- [Exercise requirements]: In the data that follows, every line containing the word "within" should be returned.

Entries taken from a collection:
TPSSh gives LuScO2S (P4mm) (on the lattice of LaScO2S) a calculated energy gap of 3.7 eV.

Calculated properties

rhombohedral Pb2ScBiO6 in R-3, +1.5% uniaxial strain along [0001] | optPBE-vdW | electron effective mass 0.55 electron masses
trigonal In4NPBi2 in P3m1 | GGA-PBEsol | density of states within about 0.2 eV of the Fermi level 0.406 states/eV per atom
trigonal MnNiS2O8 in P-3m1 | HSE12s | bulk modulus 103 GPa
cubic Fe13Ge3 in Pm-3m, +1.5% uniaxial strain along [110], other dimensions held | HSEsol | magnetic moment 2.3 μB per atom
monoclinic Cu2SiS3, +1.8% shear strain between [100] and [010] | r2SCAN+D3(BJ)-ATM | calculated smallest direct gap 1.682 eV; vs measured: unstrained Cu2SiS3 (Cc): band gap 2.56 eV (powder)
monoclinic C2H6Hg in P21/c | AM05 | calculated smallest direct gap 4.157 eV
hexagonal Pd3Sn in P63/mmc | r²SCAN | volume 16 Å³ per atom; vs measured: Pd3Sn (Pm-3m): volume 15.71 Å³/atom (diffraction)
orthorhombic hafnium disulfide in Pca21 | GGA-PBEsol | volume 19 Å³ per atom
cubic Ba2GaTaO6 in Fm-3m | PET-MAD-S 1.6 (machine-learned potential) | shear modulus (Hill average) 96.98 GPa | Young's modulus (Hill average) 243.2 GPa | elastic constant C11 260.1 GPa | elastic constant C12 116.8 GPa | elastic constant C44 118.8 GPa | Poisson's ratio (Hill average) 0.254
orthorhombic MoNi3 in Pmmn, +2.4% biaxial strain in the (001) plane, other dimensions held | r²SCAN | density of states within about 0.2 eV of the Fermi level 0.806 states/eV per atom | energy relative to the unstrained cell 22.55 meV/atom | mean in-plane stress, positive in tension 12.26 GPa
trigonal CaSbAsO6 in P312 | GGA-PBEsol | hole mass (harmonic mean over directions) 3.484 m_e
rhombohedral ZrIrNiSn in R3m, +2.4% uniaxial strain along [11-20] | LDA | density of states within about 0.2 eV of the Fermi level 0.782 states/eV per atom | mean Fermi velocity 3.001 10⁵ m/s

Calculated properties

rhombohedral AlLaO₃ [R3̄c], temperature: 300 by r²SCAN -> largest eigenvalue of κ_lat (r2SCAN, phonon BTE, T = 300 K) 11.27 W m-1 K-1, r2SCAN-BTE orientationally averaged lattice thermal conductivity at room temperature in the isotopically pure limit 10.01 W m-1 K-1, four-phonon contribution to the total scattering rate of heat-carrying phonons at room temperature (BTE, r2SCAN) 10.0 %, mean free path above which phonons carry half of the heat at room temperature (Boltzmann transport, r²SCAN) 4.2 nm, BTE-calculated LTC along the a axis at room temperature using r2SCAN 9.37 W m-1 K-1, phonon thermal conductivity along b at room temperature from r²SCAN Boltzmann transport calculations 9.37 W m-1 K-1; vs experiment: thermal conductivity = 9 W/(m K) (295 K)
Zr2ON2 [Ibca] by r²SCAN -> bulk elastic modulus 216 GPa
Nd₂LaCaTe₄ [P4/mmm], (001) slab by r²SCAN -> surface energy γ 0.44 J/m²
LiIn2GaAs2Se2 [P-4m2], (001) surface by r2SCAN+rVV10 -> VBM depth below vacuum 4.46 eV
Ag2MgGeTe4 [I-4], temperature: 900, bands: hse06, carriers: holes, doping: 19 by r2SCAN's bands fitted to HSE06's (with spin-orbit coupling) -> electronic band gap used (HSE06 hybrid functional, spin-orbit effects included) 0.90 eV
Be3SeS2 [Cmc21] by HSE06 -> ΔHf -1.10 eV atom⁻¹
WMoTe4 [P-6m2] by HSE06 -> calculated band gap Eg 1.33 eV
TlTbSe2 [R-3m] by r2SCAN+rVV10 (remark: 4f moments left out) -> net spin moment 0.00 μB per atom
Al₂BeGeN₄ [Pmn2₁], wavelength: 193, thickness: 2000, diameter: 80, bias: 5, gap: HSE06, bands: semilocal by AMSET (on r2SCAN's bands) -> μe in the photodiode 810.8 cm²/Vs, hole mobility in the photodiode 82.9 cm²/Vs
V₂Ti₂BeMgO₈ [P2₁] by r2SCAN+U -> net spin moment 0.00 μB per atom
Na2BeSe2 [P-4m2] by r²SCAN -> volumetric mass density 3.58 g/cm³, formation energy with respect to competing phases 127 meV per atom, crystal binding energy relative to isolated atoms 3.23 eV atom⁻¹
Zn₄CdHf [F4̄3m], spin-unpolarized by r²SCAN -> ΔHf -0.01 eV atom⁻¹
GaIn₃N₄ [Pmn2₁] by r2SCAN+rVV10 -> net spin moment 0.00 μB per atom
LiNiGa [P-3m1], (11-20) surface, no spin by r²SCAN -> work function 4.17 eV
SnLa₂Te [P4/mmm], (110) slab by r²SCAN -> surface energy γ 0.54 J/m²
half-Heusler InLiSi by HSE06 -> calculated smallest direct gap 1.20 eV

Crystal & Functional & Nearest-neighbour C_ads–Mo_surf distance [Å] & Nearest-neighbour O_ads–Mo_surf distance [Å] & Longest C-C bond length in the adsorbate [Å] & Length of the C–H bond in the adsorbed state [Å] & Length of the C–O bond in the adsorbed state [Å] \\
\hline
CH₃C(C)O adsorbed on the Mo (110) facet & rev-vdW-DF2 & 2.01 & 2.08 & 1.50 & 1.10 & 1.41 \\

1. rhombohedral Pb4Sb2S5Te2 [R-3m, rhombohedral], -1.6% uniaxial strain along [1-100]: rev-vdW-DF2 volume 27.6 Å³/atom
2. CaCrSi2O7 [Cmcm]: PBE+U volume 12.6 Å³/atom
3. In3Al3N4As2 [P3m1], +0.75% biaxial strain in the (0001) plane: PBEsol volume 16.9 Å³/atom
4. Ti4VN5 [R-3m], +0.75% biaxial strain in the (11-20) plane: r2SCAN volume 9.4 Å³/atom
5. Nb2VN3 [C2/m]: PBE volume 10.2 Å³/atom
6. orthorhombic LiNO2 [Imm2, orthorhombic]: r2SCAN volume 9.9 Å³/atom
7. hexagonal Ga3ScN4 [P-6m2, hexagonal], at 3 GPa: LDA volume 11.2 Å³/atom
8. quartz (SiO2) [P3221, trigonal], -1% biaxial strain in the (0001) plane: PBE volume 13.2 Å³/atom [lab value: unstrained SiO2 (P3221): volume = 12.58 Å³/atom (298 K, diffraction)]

- [Completed exercise]:
trigonal In4NPBi2 in P3m1 | GGA-PBEsol | density of states within about 0.2 eV of the Fermi level 0.406 states/eV per atom
orthorhombic MoNi3 in Pmmn, +2.4% biaxial strain in the (001) plane, other dimensions held | r²SCAN | density of states within about 0.2 eV of the Fermi level 0.806 states/eV per atom | energy relative to the unstrained cell 22.55 meV/atom | mean in-plane stress, positive in tension 12.26 GPa
rhombohedral ZrIrNiSn in R3m, +2.4% uniaxial strain along [11-20] | LDA | density of states within about 0.2 eV of the Fermi level 0.782 states/eV per atom | mean Fermi velocity 3.001 10⁵ m/s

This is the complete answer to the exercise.